CC: When two people that don’t speak the same language and try to understand each other, they create a new system, a new flux of energy to express themselves. Travelling in some of those places has taught me to understand with my body, to communicate with my aura, my energy, my presence, which is a language that you develop while working in remote and distant places, foreign places. While living with people that you don’t fully understand, you expose yourself more, you become more vulnerable but also you receive more, and you actually become a better person. The same could happen with dialogue in films, I believe that if you allow the spectator to grow and to recreate himself within your film – the more freedom you allow, the more possibilities you uncover, and more synergies are generated.
JL: There are some things that speak with universal language, for example the natural forces. We can learn a lot from them. END, a trilogy about the most remote places on earth, emphasizes the fragile equilibrium in which some of us live. Can you tell me about the location of the sets you choose?

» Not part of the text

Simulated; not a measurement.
{"material": "amorphous Si₂₂Ge₂₀Te₅₈", "family": "selector and phase-change alloys", "design": {"base": "Te", "second": "Si", "second_percent": 22, "third": "Ge", "third_percent": 20, "fourth": null, "fourth_percent": 0}, "nominal_atomic_percent": {"Ge": 20.0, "Si": 22.0, "Te": 58.0}, "method": "One cell of this glass, which learned potentials quenched from the melt and DFT then relaxed. One cell's values scatter about the glass's. The melts were cooled under a load, which was chosen to bring six trial glasses near their measured densities. So fast a quench leaves more disorder than a real glass has, and the composition may really crystallise or unmix. VASP then calculated the cells in r²SCAN+rVV10 at one k-point, without spin. A learned potential proposes how the ions follow a strain or a field, and directions in which it slides are pinned. That can leave one cell's modulus a fifth too high. The moduli are Voigt's averages, an upper bound. Neighbours are counted within 0.4 Å of the sum of their covalent radii but not across four-membered rings, and their means are over the atoms. The mean bond length averages each kind of bond's median. The formation energy is from the elements' crystals and molecules, with no correction. The electrons' responses are plain r²SCAN's. The spectrum is of independent electrons on a finer mesh, with the empty bands raised by HSE06's shift. Tauc's line is fitted where α is 100,000 to 400,000 per cm. The index is at 1550 nm, from that spectrum alone. The index leaves out the defects' absorption, below the Tauc gap or under 0.25 eV in r²SCAN. A nearly gapless cell's index can be a fifth from the others'.", "check_against_measurements": {"summary": "Against measurements on chalcogenide films and glasses, this method's mean error, and its root-mean-square error in a change, were: density 3% low and 4% (32 cases, and 1 with no value); Young's modulus 14% low and 20% (32 cases); index 7% high and 11% (18 cases); dielectric constant κ 4% high and 24% (8 cases, and 2 with no value); Tauc gap 22% low and 29% (27 cases). Over amorphous materials of all sorts, they were 1% high and 2% for 50 bond lengths, and 1% high and 13% for 53 coordination numbers. Between like materials the Tauc gap did no better than predicting no change. There were too few cases to judge dielectric constant κ. No formation energy or thermal conductivity was compared.", "properties": {"density": {"bar": "met", "least_change_taken_as_resolved": "10%"}, "Young's modulus": {"bar": "missed, with an error in a change of 20%, against a bar of 13% and 44% for predicting no change", "least_change_taken_as_resolved": "22%"}, "refractive index": {"bar": "missed, with an error in a change of 11%, against a bar of 3.5% and 22% for predicting no change", "least_change_taken_as_resolved": "13%"}, "mean bond length": {"bar": "missed, with an error in a change of 2.7% among films, against a bar of 2% and 22% for predicting no change", "least_change_taken_as_resolved": "4%"}, "mean coordination number": {"bar": "missed, with an error in a change of 13% (15% among films), against a bar of 10% and 69% for predicting no change", "least_change_taken_as_resolved": "17%"}}, "failed": {"Tauc gap, between like materials": "an error in a change of 29%, against a bar of 9% and 24% for predicting no change"}}, "atoms_in_the_cell": {"Ge": 20, "Si": 22, "Te": 58}, "density_g_per_cm3": 4.717, "youngs_modulus_gpa": 21.031, "mean_coordination": 2.78, "mean_bond_length_angstrom": 2.578, "formation_energy_ev_per_atom": 0.038, "static_dielectric_constant": 16.26, "refractive_index": 3.584, "tauc_gap_ev": 0.904, "bulk_modulus_gpa": 17.076, "shear_modulus_gpa": 8.122, "electronic_dielectric_constant": 10.723, "hse06_gap_between_levels_at_gamma_ev": 0.774, "failures": [], "structure_from_the_learned_potential": {"cubic_cell_side_angstrom": 14.955, "positions_angstrom": {"Ge": [[12.323, 12.726, 4.573], [3.562, 10.263, 1.642], [14.332, 6.435, 1.462], [8.36, 10.051, 2.973], [12.693, 4.678, 1.699], [3.781, 13.32, 9.603], [0.845, 10.867, 4.329], [5.458, 0.205, 10.195], [8.749, 8.981, 12.177], [6.879, 2.131, 14.392], [0.094, 12.61, 1.139], [8.694, 12.781, 0.525], [3.381, 9.173, 14.253], [2.152, 5.205, 10.881], [5.434, 14.567, 6.188], [7.801, 0.37, 11.504], [3.251, 13.483, 3.336], [10.982, 13.477, 1.185], [4.043, 1.816, 11.409], [2.743, 2.072, 7.963]], "Si": [[8.981, 13.709, 4.406], [7.806, 6.496, 6.788], [11.083, 4.422, 9.182], [1.155, 6.062, 14.797], [9.905, 4.164, 14.461], [2.665, 10.294, 5.773], [0.102, 4.512, 4.538], [11.714, 1.182, 9.133], [6.346, 10.282, 9.92], [11.102, 14.41, 10.644], [9.944, 6.045, 5.847], [12.815, 12.797, 10.877], [5.183, 8.895, 12.62], [10.606, 5.532, 2.709], [14.568, 11.57, 7.764], [3.708, 3.158, 14.281], [0.003, 7.392, 13.208], [5.624, 7.776, 4.71], [9.677, 5.58, 10.619], [2.134, 4.144, 6.943], [12.326, 14.121, 14.276], [14.743, 13.945, 8.047]], "Te": [[12.767, 10.774, 9.358], [8.862, 10.201, 0.26], [0.885, 9.739, 2.037], [1.904, 10.56, 8.193], [12.674, 11.833, 13.2], [14.589, 4.084, 6.98], [7.941, 0.559, 5.736], [6.138, 5.349, 5.266], [11.733, 6.328, 7.6], [2.632, 4.174, 4.479], [6.447, 11.171, 12.377], [0.025, 14.076, 10.565], [8.915, 13.397, 10.001], [10.844, 0.088, 3.268], [4.436, 8.672, 10.216], [10.026, 11.833, 5.668], [3.112, 7.896, 5.159], [3.502, 6.737, 0.319], [4.339, 0.728, 3.959], [5.236, 3.316, 1.272], [13.89, 2.836, 3.06], [14.515, 6.921, 4.015], [12.391, 3.9, 14.214], [6.918, 7.173, 13.033], [6.306, 8.392, 2.376], [6.944, 14.252, 14.074], [3.451, 0.724, 13.667], [4.873, 4.155, 12.241], [8.777, 3.827, 12.234], [9.903, 3.893, 4.505], [13.088, 8.097, 14.824], [7.504, 5.707, 9.214], [5.388, 1.827, 8.042], [14.35, 0.221, 0.215], [0.6, 13.456, 3.805], [3.891, 12.306, 12.066], [3.243, 5.784, 8.444], [12.732, 0.143, 7.046], [1.885, 14.781, 6.869], [9.186, 6.239, 0.761], [13.635, 10.342, 5.707], [5.773, 12.077, 8.305], [4.519, 11.672, 4.811], [3.272, 12.865, 0.843], [8.613, 9.413, 9.514], [1.352, 9.441, 12.619], [9.722, 2.5, 8.255], [9.122, 2.25, 0.918], [12.976, 3.121, 10.253], [12.355, 11.464, 2.09], [7.098, 8.916, 6.44], [7.256, 12.79, 2.735], [10.908, 0.671, 12.844], [1.217, 3.593, 14.318], [1.668, 2.471, 10.346], [14.419, 6.281, 11.018], [10.561, 7.723, 4.032], [10.875, 7.395, 11.816]]}}, "structure_relaxed_by_dft": {"cubic_cell_side_angstrom": 14.939, "positions_angstrom": {"Ge": [[12.252, 12.642, 4.662], [3.606, 10.439, 1.652], [14.304, 6.505, 1.399], [8.312, 9.993, 3.045], [12.66, 4.742, 1.55], [4.38, 13.57, 9.577], [0.733, 10.804, 4.335], [5.742, 0.647, 10.102], [8.625, 8.964, 12.048], [6.93, 2.097, 14.419], [0.096, 12.607, 1.186], [8.66, 12.735, 0.677], [3.369, 9.343, 14.245], [1.986, 5.095, 10.835], [5.481, 14.687, 6.203], [8.03, 0.382, 11.757], [3.124, 13.505, 3.438], [10.947, 13.46, 1.29], [4.034, 1.925, 11.33], [2.622, 1.913, 7.881]], "Si": [[8.975, 13.745, 4.56], [7.819, 6.407, 6.772], [11.15, 4.493, 9.223], [1.152, 6.18, 14.73], [9.848, 4.15, 14.424], [2.599, 10.188, 5.724], [14.893, 4.411, 4.372], [11.912, 1.202, 9.085], [6.365, 10.178, 9.81], [11.157, 14.394, 10.505], [10.001, 6.099, 5.899], [12.703, 12.665, 10.91], [5.178, 8.971, 12.638], [10.622, 5.542, 2.672], [14.555, 11.361, 7.856], [3.775, 3.295, 14.233], [14.93, 7.524, 13.151], [5.566, 7.675, 4.686], [9.659, 5.56, 10.646], [1.912, 3.987, 6.818], [12.169, 14.035, 14.246], [14.825, 13.683, 8.274]], "Te": [[12.785, 10.562, 9.484], [8.72, 10.166, 0.299], [0.963, 9.719, 2.029], [1.932, 10.365, 8.188], [12.2, 11.717, 13.181], [14.357, 4.03, 6.801], [7.922, 0.747, 5.704], [6.195, 5.244, 5.196], [11.698, 6.515, 7.719], [2.47, 4.05, 4.369], [6.61, 11.137, 12.221], [0.007, 13.837, 10.801], [8.88, 13.588, 9.857], [10.889, 0.065, 3.4], [4.456, 8.564, 10.225], [9.971, 11.915, 5.935], [3.05, 7.797, 5.102], [3.496, 6.854, 0.247], [4.37, 0.725, 3.959], [5.334, 3.475, 1.23], [13.807, 2.771, 2.808], [14.371, 6.835, 3.986], [12.306, 4.111, 14.021], [6.882, 7.204, 13.101], [6.229, 8.404, 2.389], [6.96, 14.16, 14.162], [3.596, 0.833, 13.623], [4.815, 4.285, 12.112], [8.655, 3.829, 12.217], [10.21, 3.933, 4.596], [13.043, 8.176, 14.764], [7.538, 5.552, 9.16], [5.293, 2.058, 7.875], [14.38, 0.072, 14.753], [0.489, 13.439, 3.958], [3.927, 12.446, 11.853], [3.023, 5.615, 8.333], [13.115, 0.151, 7.075], [2.301, 14.181, 7.463], [9.01, 6.128, 0.835], [13.542, 10.24, 5.781], [5.917, 12.015, 8.166], [4.437, 11.601, 4.779], [3.072, 13.024, 0.889], [8.668, 9.35, 9.391], [1.325, 9.607, 12.608], [9.919, 2.524, 8.203], [9.259, 2.125, 0.85], [13.05, 3.172, 10.276], [12.243, 11.378, 2.168], [6.984, 8.795, 6.461], [7.263, 12.827, 2.892], [10.872, 0.706, 12.724], [1.284, 3.685, 14.345], [1.61, 2.338, 10.283], [14.361, 6.443, 10.941], [10.488, 7.735, 4.0], [10.801, 7.404, 11.923]]}}, "run_times": ["melt and quench on a learned NEP in LAMMPS, and an anneal on PET-MAD-S 1.6, 6 runs (100 atoms): 959 to 1,155 s each on 4 vCPUs (AMD EPYC).", "r²SCAN+rVV10 relaxation in VASP, 6 runs (100 atoms): 499 to 1,555 s each on 16 vCPUs (AMD EPYC, Intel Xeon).", "r²SCAN response to a field in VASP, 4 runs (100 atoms): 1,399 to 2,184 s each on 16 vCPUs (Intel Xeon).", "r²SCAN+rVV10 force constants in VASP, 4 runs (100 atoms): 465 to 841 s each on 16 vCPUs (AMD EPYC, Intel Xeon).", "r²SCAN+rVV10 elastic constants in VASP, 6 runs (100 atoms): 906 to 1,531 s each on 16 vCPUs (AMD EPYC, Intel Xeon).", "HSE06 levels in VASP, 4 runs (100 atoms): 129 to 204 s each on 16 vCPUs (AMD EPYC, Intel Xeon).", "r²SCAN optical spectrum in VASP, 4 runs (100 atoms): 478 to 591 s each on 16 vCPUs (AMD EPYC, Intel Xeon)."]}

CC: In my previous films, I tried to find poetry in forgotten places and people. I believe that in those places, this periphery of civilization, is where I find the most pure human character. I always say that making those films is for me like a time machine that takes me to a certain past, a certain moment in time, far from my present time, and that gives me strength, perspective, understanding of who I am and who we are, and hopefully, where we are going. In some way, all locations of my films are connected to a certain creation myth, places that somehow recall a past, and that cast a ghost in us, like in Patagonia, Aral, Siberia, Sri Lanka, the Pamirs, or Svalbard, and Krakatoa, to name a few. A location holds everything together, it centers the idea, the message, the context for the film to be developed, and foregrounds the idea.
JL: Filming is a lot about understanding and recreating our surroundings. What is the best way to know space?
CC: To film a place is to find its soul, to communicate with it and be possessed by it, and allow yourself to be taken by it, moved, impressed and sometimes even sicken or hurt by it. There is something amazing about those places – they hit you hard and become part of you, like a ghost entering inside you. I believe all those places inhabit me, they have possessed me. I remember very dearly my first journeys in Patagonia, and some of its inhabitants, which I believe still dictates how I understand people, how I appraise people in the world, they have become my measure, my ability to position myself within a bigger community. Manquin, the lonely puestero in the middle of Tierra del Fuego, struggling to learn to read has taught me what is silence, or Eddie, the whale Hunter, that taught me what is to hunt, or Jonboz in the Pamirs who taught me about Craft as a Spiritual Practice. Every journey brings out something deep and leaves an imprint on your memory.
JL: Where does the impulse to create begin?
CC: For me, it comes from the hunger for knowledge, hunger for experience and deep fascination for the world, to capture and share moments that help to enlight, to test and put myself in situations where I can improve myself as a person, where I can feel alive and learn, grow.